**Requirement**:
Using the data below, show every line where the word "vacancy" occurs.

--- Listed records ---

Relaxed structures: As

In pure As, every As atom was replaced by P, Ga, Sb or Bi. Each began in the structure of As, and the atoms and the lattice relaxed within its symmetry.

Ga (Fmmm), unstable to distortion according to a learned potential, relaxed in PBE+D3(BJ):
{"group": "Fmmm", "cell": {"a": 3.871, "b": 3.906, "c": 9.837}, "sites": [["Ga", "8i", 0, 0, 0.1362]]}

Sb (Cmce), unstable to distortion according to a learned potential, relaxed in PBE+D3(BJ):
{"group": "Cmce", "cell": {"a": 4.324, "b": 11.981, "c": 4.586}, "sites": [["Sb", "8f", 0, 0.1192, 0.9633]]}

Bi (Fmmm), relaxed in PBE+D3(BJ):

---
--- Listed records ---

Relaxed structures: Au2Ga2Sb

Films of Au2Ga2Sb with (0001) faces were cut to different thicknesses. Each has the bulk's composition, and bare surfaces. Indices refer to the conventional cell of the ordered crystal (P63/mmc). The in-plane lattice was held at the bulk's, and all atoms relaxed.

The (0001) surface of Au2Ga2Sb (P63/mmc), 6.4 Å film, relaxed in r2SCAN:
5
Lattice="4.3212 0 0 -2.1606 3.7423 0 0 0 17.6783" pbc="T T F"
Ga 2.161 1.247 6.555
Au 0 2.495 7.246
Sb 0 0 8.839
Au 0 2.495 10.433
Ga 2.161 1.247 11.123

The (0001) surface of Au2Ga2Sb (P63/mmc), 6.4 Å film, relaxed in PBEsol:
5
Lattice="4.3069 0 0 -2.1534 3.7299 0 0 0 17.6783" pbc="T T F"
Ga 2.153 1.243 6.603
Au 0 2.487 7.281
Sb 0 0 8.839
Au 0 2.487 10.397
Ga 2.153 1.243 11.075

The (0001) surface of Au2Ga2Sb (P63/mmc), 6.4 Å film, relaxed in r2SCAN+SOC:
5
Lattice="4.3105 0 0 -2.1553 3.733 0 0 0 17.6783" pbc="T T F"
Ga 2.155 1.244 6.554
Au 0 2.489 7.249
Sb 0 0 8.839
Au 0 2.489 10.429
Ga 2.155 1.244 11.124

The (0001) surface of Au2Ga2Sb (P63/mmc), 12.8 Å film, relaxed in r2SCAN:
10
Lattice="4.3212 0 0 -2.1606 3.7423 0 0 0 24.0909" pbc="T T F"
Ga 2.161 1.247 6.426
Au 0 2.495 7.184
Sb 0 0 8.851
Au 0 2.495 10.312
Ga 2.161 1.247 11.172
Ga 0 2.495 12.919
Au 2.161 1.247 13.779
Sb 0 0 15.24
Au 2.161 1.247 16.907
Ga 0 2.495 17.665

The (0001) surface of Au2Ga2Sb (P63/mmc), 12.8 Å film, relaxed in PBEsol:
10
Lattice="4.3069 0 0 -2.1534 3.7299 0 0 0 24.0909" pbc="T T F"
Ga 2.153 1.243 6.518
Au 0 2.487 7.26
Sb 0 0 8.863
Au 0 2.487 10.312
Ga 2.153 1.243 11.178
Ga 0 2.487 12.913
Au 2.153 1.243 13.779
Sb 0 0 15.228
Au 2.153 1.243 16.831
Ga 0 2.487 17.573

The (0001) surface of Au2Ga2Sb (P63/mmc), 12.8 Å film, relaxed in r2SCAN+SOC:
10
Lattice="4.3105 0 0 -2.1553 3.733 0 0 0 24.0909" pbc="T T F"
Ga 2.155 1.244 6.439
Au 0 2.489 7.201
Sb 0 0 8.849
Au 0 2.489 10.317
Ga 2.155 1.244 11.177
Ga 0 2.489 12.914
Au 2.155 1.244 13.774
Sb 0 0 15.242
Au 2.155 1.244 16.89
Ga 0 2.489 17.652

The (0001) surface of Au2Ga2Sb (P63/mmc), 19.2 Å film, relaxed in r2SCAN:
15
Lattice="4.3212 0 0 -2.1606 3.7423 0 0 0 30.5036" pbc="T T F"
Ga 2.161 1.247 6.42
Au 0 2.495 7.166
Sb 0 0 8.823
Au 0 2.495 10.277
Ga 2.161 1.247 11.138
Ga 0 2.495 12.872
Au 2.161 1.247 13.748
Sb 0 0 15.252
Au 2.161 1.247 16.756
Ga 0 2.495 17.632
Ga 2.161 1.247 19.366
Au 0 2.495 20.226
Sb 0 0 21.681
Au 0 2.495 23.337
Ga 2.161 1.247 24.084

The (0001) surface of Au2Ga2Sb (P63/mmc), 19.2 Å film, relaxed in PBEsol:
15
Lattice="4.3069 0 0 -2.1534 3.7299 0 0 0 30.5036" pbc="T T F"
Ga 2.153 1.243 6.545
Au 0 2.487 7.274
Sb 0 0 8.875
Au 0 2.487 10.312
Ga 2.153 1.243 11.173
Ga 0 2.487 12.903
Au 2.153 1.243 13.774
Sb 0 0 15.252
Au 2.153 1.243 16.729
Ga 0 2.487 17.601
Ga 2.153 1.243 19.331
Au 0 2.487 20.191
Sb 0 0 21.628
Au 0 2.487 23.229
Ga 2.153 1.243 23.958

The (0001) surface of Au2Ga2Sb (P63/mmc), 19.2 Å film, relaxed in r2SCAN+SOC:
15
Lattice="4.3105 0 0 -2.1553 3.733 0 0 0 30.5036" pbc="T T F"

---
--- Listed records ---

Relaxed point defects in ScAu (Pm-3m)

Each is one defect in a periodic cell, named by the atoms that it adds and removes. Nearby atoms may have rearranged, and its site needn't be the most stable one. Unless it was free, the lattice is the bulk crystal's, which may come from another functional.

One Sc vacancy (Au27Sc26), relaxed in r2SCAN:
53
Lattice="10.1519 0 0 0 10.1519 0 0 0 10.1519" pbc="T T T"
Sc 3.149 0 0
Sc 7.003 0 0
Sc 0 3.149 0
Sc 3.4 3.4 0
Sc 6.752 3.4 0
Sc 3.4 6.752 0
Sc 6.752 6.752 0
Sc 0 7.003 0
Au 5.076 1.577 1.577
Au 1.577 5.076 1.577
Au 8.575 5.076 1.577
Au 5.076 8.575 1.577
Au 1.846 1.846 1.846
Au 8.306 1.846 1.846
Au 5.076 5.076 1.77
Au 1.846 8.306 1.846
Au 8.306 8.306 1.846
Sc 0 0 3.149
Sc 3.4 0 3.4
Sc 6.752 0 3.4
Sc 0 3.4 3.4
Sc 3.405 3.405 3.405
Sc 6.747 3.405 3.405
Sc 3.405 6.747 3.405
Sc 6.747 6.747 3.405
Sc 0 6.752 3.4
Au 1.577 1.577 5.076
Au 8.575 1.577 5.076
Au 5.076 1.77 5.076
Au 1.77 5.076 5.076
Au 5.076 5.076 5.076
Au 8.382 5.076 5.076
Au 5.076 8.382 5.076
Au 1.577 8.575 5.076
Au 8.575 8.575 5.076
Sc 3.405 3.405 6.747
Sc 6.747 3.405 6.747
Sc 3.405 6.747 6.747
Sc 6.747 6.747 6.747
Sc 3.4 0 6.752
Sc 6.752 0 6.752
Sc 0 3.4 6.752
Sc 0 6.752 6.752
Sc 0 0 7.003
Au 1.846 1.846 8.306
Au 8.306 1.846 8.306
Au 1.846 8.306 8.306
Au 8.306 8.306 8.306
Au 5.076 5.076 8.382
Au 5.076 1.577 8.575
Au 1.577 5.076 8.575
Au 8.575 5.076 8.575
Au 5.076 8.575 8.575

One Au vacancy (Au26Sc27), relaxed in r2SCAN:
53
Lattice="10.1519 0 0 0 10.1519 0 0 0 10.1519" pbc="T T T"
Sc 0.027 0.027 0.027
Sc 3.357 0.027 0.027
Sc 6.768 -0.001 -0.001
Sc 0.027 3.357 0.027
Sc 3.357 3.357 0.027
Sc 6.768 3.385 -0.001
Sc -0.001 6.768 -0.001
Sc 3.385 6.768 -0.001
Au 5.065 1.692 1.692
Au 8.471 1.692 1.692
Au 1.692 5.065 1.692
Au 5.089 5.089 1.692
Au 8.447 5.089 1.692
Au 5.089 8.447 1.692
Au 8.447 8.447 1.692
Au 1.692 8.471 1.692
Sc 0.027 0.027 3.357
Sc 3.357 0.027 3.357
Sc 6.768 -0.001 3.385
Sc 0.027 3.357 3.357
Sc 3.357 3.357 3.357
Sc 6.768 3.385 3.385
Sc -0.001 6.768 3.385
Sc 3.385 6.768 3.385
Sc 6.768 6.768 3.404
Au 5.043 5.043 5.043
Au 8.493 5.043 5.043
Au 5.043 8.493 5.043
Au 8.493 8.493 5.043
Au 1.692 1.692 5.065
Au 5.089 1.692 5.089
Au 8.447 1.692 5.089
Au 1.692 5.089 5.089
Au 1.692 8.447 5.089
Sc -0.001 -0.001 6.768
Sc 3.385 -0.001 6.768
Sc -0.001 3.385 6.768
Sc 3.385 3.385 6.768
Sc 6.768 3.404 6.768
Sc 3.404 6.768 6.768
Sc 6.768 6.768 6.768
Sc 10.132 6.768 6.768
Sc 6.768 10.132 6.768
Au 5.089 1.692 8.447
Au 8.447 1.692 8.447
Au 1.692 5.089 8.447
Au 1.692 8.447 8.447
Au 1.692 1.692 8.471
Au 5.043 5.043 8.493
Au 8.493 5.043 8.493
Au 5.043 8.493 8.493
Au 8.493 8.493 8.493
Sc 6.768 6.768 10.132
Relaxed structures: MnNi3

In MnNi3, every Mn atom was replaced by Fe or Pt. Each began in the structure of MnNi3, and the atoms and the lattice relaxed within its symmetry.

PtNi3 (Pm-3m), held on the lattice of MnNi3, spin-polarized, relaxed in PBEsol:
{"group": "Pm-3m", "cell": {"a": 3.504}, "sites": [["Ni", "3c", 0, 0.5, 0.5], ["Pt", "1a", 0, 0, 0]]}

---

**Reply to the exercise**:
One Sc vacancy (Au27Sc26), relaxed in r2SCAN:
One Au vacancy (Au26Sc27), relaxed in r2SCAN:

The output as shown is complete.